December 15, 2008 at 5:07 pm

OFWAT, the water industry regulator, has announced plans by water companies across England and Wales to hike their bills by, on average, 9% above the predicted inflation rate between 2010 and 2015. That would bring the average household bill to approximately £350 per year.

Every five years, OFWAT sets price limits for water companies in England and Wales in its periodic review. Consultations for the next review (PR09), which is due in November 2009, are well underway and there is increasing pressure on OFWAT to allow early changes to the prices set for individual water companies in the 2004 periodic review (PR04).

OFWAT has just turned down a request from Sutton and East Surrey Water to hike bills by 10.2% above the inflation rate as early as next April. The utility company, which services the London boroughs of Merton, Sutton and Croydon, as well as parts of Kent, Surrey and Sussex, cited climatic events, such as the 2006 drought and the heavy rains the following year, as well as higher energy prices, to justify its request.

More generally, water companies blamed higher running costs, the effects of climate change and the necessary investments in infrastructure in the aftermath of floods for the need to raise prices. Bristol Water, for instance, is proposing in its draft business plan a rise in price of 26% above the predicted level of inflation.

In a time of soaring fuel bills and global economic uncertainty, this will come as yet another body blow for the average householder. The Consumer Council for Water, while calling on OFWAT to hold firm against the water companies, is urging consumers to take simple steps to save on water use, such as switching from baths to showers, installing dual flushes in toilets, ensuring dishwashers and washing machines are full before using them and recycling grey water for gardening.

According to the Environment Agency, generalising the use of water meters, which ensure that consumers only pay for the amount they actually use, remains the most efficient way to reduce water usage. Recent research shows that a metered household uses on average 10 to 15% less water than an unmetered one. With only one home in three fitted with a water meter at the present time, the margin for improvement and the potential savings are huge.

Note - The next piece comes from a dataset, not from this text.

According to r²SCAN+D3(BJ), In substituting for Mo (next to 6 Se) in WMoSe3Te [P3m1] (16.7% In) has a lattice constant a of 3.403 Å, a lattice constant c of 26.48 Å, a mean distance from the doped site to its 6 nearest neighbours of 2.744 Å and a change in volume per atom of 2.121 %. According to DFT (PBEsol), Pt4GeSi3 [#6] has a lattice constant a of 5.622 Å, a lattice constant b of 3.619 Å, a lattice constant c of 5.966 Å, a density of 12.82 g/cm³, a mean distance to the nearest neighbour of 2.428 Å and a β of the conventional cell of 90.18 °. According to DFT (PBEsol), an I substitutional on Cl in LiInAsCl [#160] (1 in 7) has a lattice constant a of 4.234 Å, a lattice constant c of 20.37 Å, a mean distance from the doped site to its 4 nearest neighbours of 2.858 Å and a change in volume per atom of 1.915 %. At the DFT (PBEsol) level, P substituting for S in MgCo2S4 [Fd-3m] (1 in 16) shows a lattice constant a of 9.674 Å, a mean distance from the doped site to its 4 nearest neighbours of 2.287 Å and a change in volume per atom of 0.282 %. According to DFT (LDA), Au2CuSn3 [#36] has a lattice constant a of 4.197 Å, a lattice constant b of 22.18 Å and a lattice constant c of 5.314 Å. At the DFT (r2SCAN) level, a Ca substitutional on Y in MgYAg [#157] (1 in 9) shows a lattice constant a of 7.608 Å, a lattice constant c of 4.235 Å, a mean distance from the doped site to its 11 nearest neighbours of 3.311 Å and a change in volume per atom of 0.574 %. According to DFT (r2SCAN), GeHf2O6 [#21] has a lattice constant a of 5.998 Å, a lattice constant b of 10.03 Å, a lattice constant c of 6.482 Å, a density of 4.475 g/cm³, a mean distance to the nearest neighbour of 1.824 Å and a mean distance from Ge to its 4 nearest neighbours of 1.739 Å. In experiments on Na3Bi (P63/mmc), a = 5.459 Å (Na3As type) and the density is 3.7 g/cm³ (X-ray density). According to DFT (PBEsol), hexagonal Na3Bi [P63/mmc] has a lattice constant a of 5.409 Å, a lattice constant c of 9.624 Å, a density of 3.786 g/cm³, a mean distance to the nearest neighbour of 3.162 Å and a shortest distance between two atoms of 3.123 Å.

The Environment Agency has set out to invert this tendency by 2015, particularly in water stressed areas.

Contrary to common belief, rainwater is much scarcer in the UK than in other European countries, in which the use of water meters is the norm. The UK only has 1334 m³ (cubic meters of water) per person per year compared to over 3000 m³ in France and 2700m³ in Spain and Italy. The South East is particularly water stressed, with hardly 263 m³ per person per year, due to the high density of population.